- Updates on the there's-nothing-to-update front: This week, the FGS administration released the names of all three of the internal candidates for the Academic Dean position. One of them was me, naturally. One of them was someone I was fully expecting to be on the list. She's fabulous, I respect her a lot, and I stopped by her office the next day to tell her that I would happily serve under her as Academic Dean if that's the way to go; she said the same to me (although I think she probably had to in the conversational circumstances!). Unfortunately, the third person was someone who pushes my buttons, and I would actually not happily serve under her if she became dean. She is also the absolute darling of the school's top two administrators, who give her pretty much everything she wants (which of course is one of the reasons she pushes my buttons). So the night I got that news was a bit rocky for me, but I mostly just dealt with it and am getting on with things.

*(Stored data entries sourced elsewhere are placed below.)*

Calculated properties

| compound | symmetry | method | result |
|---|---|---|---|
| Li₈Sm₇Ge₁₀ | Cmmm | r²SCAN | (ρλ)_max (worst transport axis) 148 ×10⁻¹⁶ Ω m² |
| ordered Hg₀.₅Cd₀.₅Se | R3m | r2SCAN+rVV10 | G 13.4 GPa; Young's modulus E 37.0 GPa; Poisson's ratio (μ) 0.38; volumetric mass density 6.81 g/cm3; incompressibility K 53.6 GPa; universal anisotropic index 1.5 |
| TlPTeO₅ | P-1 | r²SCAN | thallium 6s occupation number per atom 1.9; occupied Tl 6s band center relative to the valence band maximum -2.21 eV; thallium 6p occupation number per atom 0.5; occupied Tl 6p band center relative to the valence band maximum -2.98 eV; phosphorus 3p occupation number per atom 1.1; occupied P 3p band center relative to the valence band maximum -5.37 eV |
| Pd₄Cu₃Al₂ | P-3m1 | r²SCAN | interband imaginary permittivity ε″ at 0.5 eV 57; interband imaginary permittivity ε″ at 0.75 eV 50; interband imaginary permittivity ε″ at 1 eV 47; interband imaginary permittivity ε″ at 1.25 eV 30; interband imaginary permittivity ε″ at 1.5 eV 16; interband imaginary permittivity ε″ at 2 eV 10 |
| Sc₄Pt₅In | P4/mmm | r²SCAN | position of the reflectivity dip 410 nm; R_min at the reflectivity dip 25 % |
| Fe₂O(BO₃) warwickite | P2₁/c | r2SCAN+U | me* (DOS) 38 m_e; effective density of states in the conduction band at 300 K 6e+21 cm⁻³; CB1–CB2 separation within the CBM spin channel 0.00 eV; hole density-of-states effective mass 24 m_e; effective density of states in the valence band at 300 K 2.9e+21 cm⁻³; ΔE to next VB (same spin) 0.00 eV |
| LaMnCuC | P4/nmm | r²SCAN | plasma energy 1.50 eV; rms electron group velocity at EF 2.17 ×10⁵ m/s; bulk resistivity × electron mean free path 51.6 ×10⁻¹⁶ Ω m²; ħω_p,min 0.99 eV; ωp,max 1.70 eV; resistivity × MFP along the best axis 42.2 ×10⁻¹⁶ Ω m² |
| C₁₅H₁₇NO | P2₁ | r2SCAN+rVV10 | avg. Bader charge (C) 0.12 e; avg. Bader charge (H) 0.04 e; avg. Bader charge (O) -1.25 e; avg. Bader charge (N) -1.22 e |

- In fact, when someone stopped by this afternoon to tell me "good luck," I actually wasn't sure what she was talking about until she said "the dean position?" The fact that it was not at the forefront of my mind at all makes me happy -- I'm trying not to stress about it, and I guess I'm succeeding!
- On another note altogether, I've been reading a new-to-me blog, Coffee Shop Rabbi. It has only one major problem: The name of the blog scans perfectly with "Beauty School Dropout" (from Grease), and so whenever a new post pops up in my news reader, I get that song stuck in my head.
- I'm so hooked on the Poirot series these days. It's the only thing I'm interested in watching anymore.
- Thank goodness there's a long weekend coming, because, ye gods, I have a lot of grading to do. And having grading hanging over my head is wearing me out. I know that if I just buckle down and plow through (which, yes, is a mixed metaphor), I'll feel much freer by Tuesday.
super-ultra jealous of your long weekend. Sigh... the only holiday our universities have is MLK Jr. Day. And it's the only our sons's school does NOT have. How messed up is that?
As a fellow worrier, I'm delighted to hear that the search is not forefront on your thoughts.
Sigh... it's funny that in the past month or so, I would sometimes almost act surprised by people saying "congratulations" -- for the 3 year position. I don't feel any desire of celebrating something so relatively small... sure, I'll work less and be paid the same (a bit less) than with two jobs, but... meh, still not valued, funded & expected to do any research...
Posted by: L - Mama(e) in Translation | February 11, 2016 at 08:31 PM
Thinking good thoughts of you with regards to the politics of the deanship candidacy and also the grading. Guess what I'm facing (or avoiding as the case may be)?